Second, only about one-third of the U.S. generation fleet operates in a competitive
environment; the rest still operates within the complacency of cost-of-service,
rate-of-return environments. That means where merchant power plants operate
along side of utility-owned generation, an uneven playing field exits.
The industry of competitive generation has suffered an unprecedented downward
credit spiral this year with very few investment-grade players remaining and
some on the verge of bankruptcy. The power industry’s recent boom, which inflated
asset price values beyond which normal markets could hope to sustain, led many
lenders to overvalue the collateral upon which they loaned capital.
The resulting cheap credit led energy merchant companies to aggressive borrowing
and high leverage. Most borrowing and lending relied upon two key assumptions
that didn’t materialize: first, competition and deregulation would spread quickly
and widely; and second, older coal-fired and nuclear power plants would permanently
Now, amidst the industry’s poor fundamentals, weak power prices and surplus
generation capacity, expectations are growing for a record number of defaults.
Already lenders have suffered defaults of bank loans and capital markets bonds.
Still, billions more in loans have become problem loans a signal that
likely portends more defaults to come and threatens the entire business model
of competitive power.
Despite transitional problems, expect restructuring to forge ahead.

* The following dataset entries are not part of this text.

{"formula": "HfZrC2", "sg": "R-3m", "case": "+2.4% biaxial strain in the (11-20) plane", "xc": "WC", "N(E) within ~0.2 eV of E_F [states/eV per atom]": 0.151, "average v_F [10⁵ m/s]": 5.955}
{"formula": "MgRuP₂", "sg": "R3m", "case": "at 4 GPa", "xc": "GGA-PBE", "N(E) within ~0.2 eV of E_F [states/eV per atom]": 0.830, "average v_F [10⁵ m/s]": 3.510}
{"formula": "Ag₂InSn", "sg": "P3m1", "case": "-1% biaxial strain in the (0001) plane", "xc": "GGA-PBEsol", "remark": "doubtful", "N(E) within ~0.2 eV of E_F [states/eV per atom]": 0.313}
{"formula": "Sb₄Se₂STe₃", "sg": "Cm", "xc": "PBEsol+D3(BJ)", "remark": "doubtful: the average over energy may be far from the value at the Fermi level itself, and can even change the other way", "N(E) within ~0.2 eV of E_F [states/eV per atom]": 0.197}
{"formula": "body-centered cubic sodium", "xc": "GGA-PBE", "N(E) within ~0.2 eV of E_F [states/eV per atom]": 0.462, "average v_F [10⁵ m/s]": 10.68, "Hill-averaged shear modulus G_H [GPa]": 2.70, "E_Hill [GPa]": 7.25, "elastic stiffness coefficient c11 [GPa]": 8.66, "elastic stiffness coefficient c12 [GPa]": 7.28, "experiment": "shear modulus = 2.53 GPa (bcc, 298 K), Young's modulus = 6.8 GPa (bcc, 298 K), C11 = 7.39 GPa (single crystal, 299 K, low reliability), C12 = 6.22 GPa (cubic, single crystal, 299 K)"}
{"formula": "Ru₃Ir", "sg": "Imm2", "case": "-1.6% biaxial strain in the (100) plane", "xc": "GGA-PBEsol", "N(E) within ~0.2 eV of E_F [states/eV per atom]": 0.756, "average v_F [10⁵ m/s]": 6.268, "ΔE vs. the undeformed cell [meV per atom]": 17.05, "average in-plane normal stress (+ tensile, − compressive) [GPa]": -12.78}
{"formula": "ReRu₉", "sg": "P6̄m2", "case": "+1% biaxial strain in the (0001) plane", "xc": "DFT-LDA", "N(E) within ~0.2 eV of E_F [states/eV per atom]": 0.789, "ΔE vs. the undeformed cell [meV per atom]": 5.455, "average in-plane normal stress (+ tensile, − compressive) [GPa]": 7.369}
{"formula": "NbW2", "sg": "P-3m1", "xc": "revPBE", "N(E) within ~0.2 eV of E_F [states/eV per atom]": 0.803, "average v_F [10⁵ m/s]": 5.497}
{"formula": "vanadium nitride", "sg": "P6₃/mmc", "xc": "DFT-LDA", "N(E) within ~0.2 eV of E_F [states/eV per atom]": 0.393, "average v_F [10⁵ m/s]": 2.832}
{"formula": "PbAl₂SnO₆", "sg": "Fm3̄m", "case": "on the lattice of PbV2SnO6", "xc": "AM05", "N(E) within ~0.2 eV of E_F [states/eV per atom]": 0.665}
{"formula": "PbHgSe₂", "sg": "P6̄m2", "xc": "DFT-LDA", "N(E) within ~0.2 eV of E_F [states/eV per atom]": 0.145}
{"formula": "L12-ordered Fe₃Au", "xc": "DFT-LDA", "N(E) within ~0.2 eV of E_F [states/eV per atom]": 0.968, "spin polarization ratio near the Fermi energy [%]": -68.13, "maximum site-projected spin moment [Bohr magnetons]": 2.536}
{"formula": "BiAuPdSn", "sg": "P3m1", "xc": "GGA-PBE", "N(E) within ~0.2 eV of E_F [states/eV per atom]": 0.431, "average v_F [10⁵ m/s]": 8.904}
{"formula": "InGa₂PBi₂", "sg": "I4̄m2", "case": "-3% biaxial strain in the (001) plane", "xc": "GGA-PBEsol", "remark": "doubtful: the average over energy may be far from the value at the Fermi level itself, and can even change the other way", "N(E) within ~0.2 eV of E_F [states/eV per atom]": 0.193}
{"formula": "Ta₃Zr₂NbN₃", "sg": "Cm", "case": "+1.5% biaxial strain in the (001) plane", "xc": "GGA-PBE", "N(E) within ~0.2 eV of E_F [states/eV per atom]": 0.348}
{"formula": "Li₂AuSb", "sg": "F4̄3m", "case": "+2.4% uniaxial strain along [111]", "xc": "revPBE", "N(E) within ~0.2 eV of E_F [states/eV per atom]": 0.077}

First-principles data

Q: What does DFT (r2SCAN) give for a (11-20)-oriented surface of W₂Ni₃Si (P6₃/mmc) (remark: on (11−20))?
A: The energy barrier for dissociating gaseous H₂S on the surface (r²SCAN) is 0.00 eV.

Q: What does DFT (r2SCAN) give for a (211)-oriented surface of BaPd₂P₄ (I4/mmm) (remark: on (211), with the saddle 0.11 eV below the gas)?
A: The energy barrier for dissociating gaseous H₂S on the surface (r²SCAN) is 0.00 eV.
{"formula": "Mn at the coincidence interface of Ru(0001) with Ti-terminated TiN(111)", "case": "one solute atom per 1.01 nm², matched at 16:13 surface cells, rotated by 13.9°, TiN strained by 0.3% and 0.3%", "xc": "DFT (PBEsol)", "remark": "the same calculation in r2SCAN missed its lab check; an idealized interface, with no sites tried inside the TiN; the conductor would break within itself first", "change in Griffith work of interfacial separation per solute atom (Rice-Wang, negative if embrittling), solute on the ruthenium fracture surface [eV]": -0.05}
{"formula": "rutile TiO₂ with 1 Ti replaced by Zr in a supercell of 8 formula units", "case": "(110) film at -2% biaxial strain, space group Imm2, the ideal rutile cell's axes a ≤ b, single domain at 0 K and fixed strain", "xc": "r²SCAN+rVV10 with PBEsol's Born charges and ε∞", "remark": "this method missed its lab check; for one orientation of the dopants; the field probably drives it into or near another form; r2SCAN+rVV10 missed a lab check of how strain shifts anatase's soft mode; undoped rutile TiO2 comes out much too soft", "field-induced polarization perpendicular to the film at 1 MV/cm, for the softer field polarity [μC/cm2]": 23.17, "energy density ∫E dP on charging to 1 MV/cm in the softer of the two out-of-plane directions [J/cm³]": 11.25}
{"formula": "reaction Al(CH3CH(CH2)CH3)3F* → Al(CH3CH(CH2)CH3)2F* + CH3CH(CH2)CH3* on Al-terminated γ-TiAl(110)", "xc": "rev-vdW-DF2", "remark": "this method missed its lab check", "energy barrier for the surface reaction from the adsorbed initial state [eV]": 0.73}
{"formula": "Ce-doped polar orthorhombic Hf₀.₅Zr₀.₅O₂ (Pca2₁) with Ce on 12.5% of cation sites", "case": "stress-free, one quasi-random Hf14Zr14Ce4O64 cell, uniform polarization reversal with the polar and spacer layers swapping roles", "xc": "r²SCAN+rVV10", "remark": "not checked against measurements; the band's highest image may be no saddle; another path to the same state is lower", "energy barrier for polarization reversal [meV per formula unit]": 87.6}
{"formula": "alpha-Al₂O₃", "case": "vacancy–N complex (VO–NO), charge +2, spin 1/2, about C1 symmetry, nucleus: O with 4 Al at 1.86 to 2.03 Å, 2.5 Å from the atom with the most spin", "xc": "DD-PBE0 on HSE06 geometries", "a_iso(¹⁷O) [MHz]": -10.7, "¹⁷O anisotropic HFCC A_aniso (A∥ = A_iso + 2A_aniso) [MHz]": -4.98, "CQ(¹⁷O) [MHz]": 2.06, "spin-up minus spin-down electron count in the atom's Voronoi cell [electrons]": 0.025}
{"formula": "gaseous LaCl3(SMe2)", "xc": "PBE0-D3(BJ)", "dipole moment of the molecule, μ [D]": 3.04, "ε_HOMO [eV]": -8.18, "calculated H-L gap [eV]": 6.83, "ZPE [kJ/mol]": 209.8, "S°_298 [J/(mol K)]": 486, "harmonic vibrational frequency of the most intense IR band [cm^-1]": 309}
{"formula": "clean (0001) surface of ruthenium", "case": "band of the symmetric N-H stretch of NH2 bonded to N and Ru (one mode per cell) at the reacting site after the step N2H4 → NHNH2* + H* (N2H4 dissociates at a bond to H), 1.0 nm² cell", "xc": "r²SCAN+rVV10", "remark": "such values missed their lab check in r2SCAN+rVV10; the product may have lower forms", "harmonic vibrational wavenumber ν̃ [cm^-1]": 3345, "anharmonic frequency (Morse estimate) [cm^-1]": 3173, "harmonic freq. (deuterated, H → D) [cm^-1]": 2413}
{"formula": "gas-phase reaction MoOCl4 + Si(NH2)(OSiH3)3 → MoO(NH2)Cl3 + SiCl(OSiH3)3", "case": "second reactant: a molecular model of an amino group on oxide; surface modeled: silicon oxynitride", "xc": "PW6B95-D3(BJ)//ωB97X-D3(BJ)", "remark": "not checked against measurements", "enthalpy barrier at 298 K with respect to the free reactants on the singlet potential energy surface [kJ/mol]": 9.4}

DFT results

With r2SCAN, we obtain for tetragonal MgTlAs [P4/nmm, No. 129] (remark: doubtful) a calculated direct gap E_g,dir of 0.809 eV.

Calculations on tetragonal BeGaAlSe4 [I-4, No. 82] with B3LYP+SOC yield a calculated direct gap E_g,dir of 2.768 eV, a Voigt–Reuss–Hill shear modulus of 31.50 GPa, a VRH-averaged elastic modulus E of 77.21 GPa, an elastic stiffness coefficient c11 of 73.85 GPa, an elastic stiffness coefficient c12 of 32.82 GPa and an elastic stiffness coefficient c13 of 32.91 GPa.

We ran r²SCAN+D4 on LiGa(CN)4 (space group P-43m) and found that its average volume per atom is 20.5 A^3/atom.
When orthorhombic Li₂Al₂Si (space group No. 43) is calculated with r2SCAN, the magnetic moment per atom is 0.00 μ_B/atom.
We ran r2SCAN on Y2AgAu2 (space group I4/mmm) and found that its theoretical energy gap is 0.00 eV.
When trigonal LaGaTeO₆ (space group No. 149) is calculated with r2SCAN, the average volume per atom is 13.4 A^3/atom.
We ran r2SCAN on tetragonal PtAu₂Al₆ (space group No. 139) and found that its plasma frequency anisotropy ω_p,mid/ω_p,max along the principal axes is 1.
We ran r²SCAN+U on tetragonal KNiO₂ (space group No. 122) and found that its formation enthalpy is -1.20 eV per atom.
When tetragonal Pt₅TlAs (space group No. 123) is calculated with r²SCAN, for the best-conducting or the mean polarisation, the lowest plasmon energy ħω_p (highest-conductivity or averaged polarization) is 20.02 eV.
We ran r²SCAN+rVV10 on cinnabar (mercuric sulfide) and found that its lowest Γ-point optical vibrational wavenumber is 37 cm⁻¹ and its highest optical phonon frequency for q → 0 including the nonanalytic term is 358 cm⁻¹.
DFT results

* (010) RuNi₅ surface (Pmmn, no. 59), 15.0 Å film: HISS net magnetic moment μ 1.10 μ_B/atom
* RuCo4In2Ga (I4mm): BEEF-vdW net magnetic moment μ 0.52 μ_B/atom
* (110) ScHfCuGa surface (F4̄3m, no. 216), 9.2 Å film: PBEsol net magnetic moment μ 0.00 μ_B/atom
* V₂MoWO₁₀ (P4̄, no. 81): WC net magnetic moment μ 0.10 μ_B/atom
* Mg2MnI6 (P-31m): r²SCAN+rVV10 net magnetic moment μ 0.56 μ_B/atom
* (110) Ni₅Ge surface (Cmme, no. 67), 6.0 Å film: BEEF-vdW net magnetic moment μ 0.25 μ_B/atom
* CrCoP (Pnma, no. 62): HSE06 net magnetic moment μ 1.32 μ_B/atom
* CoPtCuAl₅, film with its surfaces parallel to the (110) planes, about 8 Å thick: r2SCAN net magnetic moment μ 0.10 μ_B/atom
* SrCoGe2 (R-3m), (11-20) surface, 4.0 Å film: vdW-DF-cx net magnetic moment μ 0.00 μ_B/atom
* EuC2 (I4/mmm), (100) surface, 9.5 Å film: PBEsol net magnetic moment μ 2.25 μ_B/atom
* (001) FeCo₆Ni₂ surface (Immm, no. 71), 10.5 Å film: r2SCAN net magnetic moment μ 1.75 μ_B/atom
* (001) Cs₄RuO₄ surface (I4/m, no. 87), 8.8 Å film: HSE06 (remark: not the ground state) net magnetic moment μ 0.22 μ_B/atom
* (010) Ga₂V₂O₇ surface (C2/m, no. 12), 8.5 Å film: r2SCAN net magnetic moment μ 0.18 μ_B/atom
* VW₃O₈ (Immm, no. 71): WC net magnetic moment μ 0.08 μ_B/atom
* CaV₂O₅ (Cmcm, no. 63): r²SCAN+D3(BJ) net magnetic moment μ 0.25 μ_B/atom
* IrCo7Ni2 (C2/m), (100) surface, 18.7 Å film: HISS net magnetic moment μ 1.62 μ_B/atom
* Mn₂Ga₂AlIn (Amm2, no. 38): AM05 net magnetic moment μ 0.45 μ_B/atom
* (001) Mg₄VO₅ surface (I4/m, no. 87), 6.4 Å film: PBEsol (remark: not the ground state) net magnetic moment μ 0.30 μ_B/atom
* Na2IrO4 (C2/m), (001) surface, 10.4 Å film: HSE06 net magnetic moment μ 0.14 μ_B/atom
* CoCu₂Al₂ (I4/mmm, no. 139): OFR2 net magnetic moment μ 0.31 μ_B/atom
* FeCuO₃ (R3̄, no. 148): HSE06 (remark: not the ground state) net magnetic moment μ 0.60 μ_B/atom
* (110) Rh₄Co surface (I4/m, no. 87), 8.3 Å film: HISS net magnetic moment μ 1.59 μ_B/atom
* (110) MgMnRhPt surface (F4̄3m, no. 216), 6.5 Å film: r2SCAN net magnetic moment μ 1.15 μ_B/atom
* TiFe2Si (Fm-3m), (110) surface, 4.0 Å film: r2SCAN (remark: doubtful) net magnetic moment μ 0.50 μ_B/atom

As some
unknown cowboy philosopher said, “It is easier to let the cat out of the bag
than to put it back in.” So it goes for deregulation and restructuring.
Major markets, mainly New England, New York, Pennsylvania-New Jersey-Maryland
(PJM), and Texas, are well into restructuring and aren’t turning back. Moreover,
the industry’s turmoil has neither completely consumed nor paralyzed FERC. FERC
is moving forward with restructuring as evidenced by the tremendous scope of
its standardized wholesale market design (SMD) proposal.
According to FERC Commissioner Nora Brownell, who spoke at a Standard & Poor’s
co-sponsored conference in New York, “The cost of doing nothing is greater than
the cost of doing something.” Brownell also stated that the vulnerability of
the entire market terrifies FERC and that the reality is that the current electricity
infrastructure will not support economic growth in the United States.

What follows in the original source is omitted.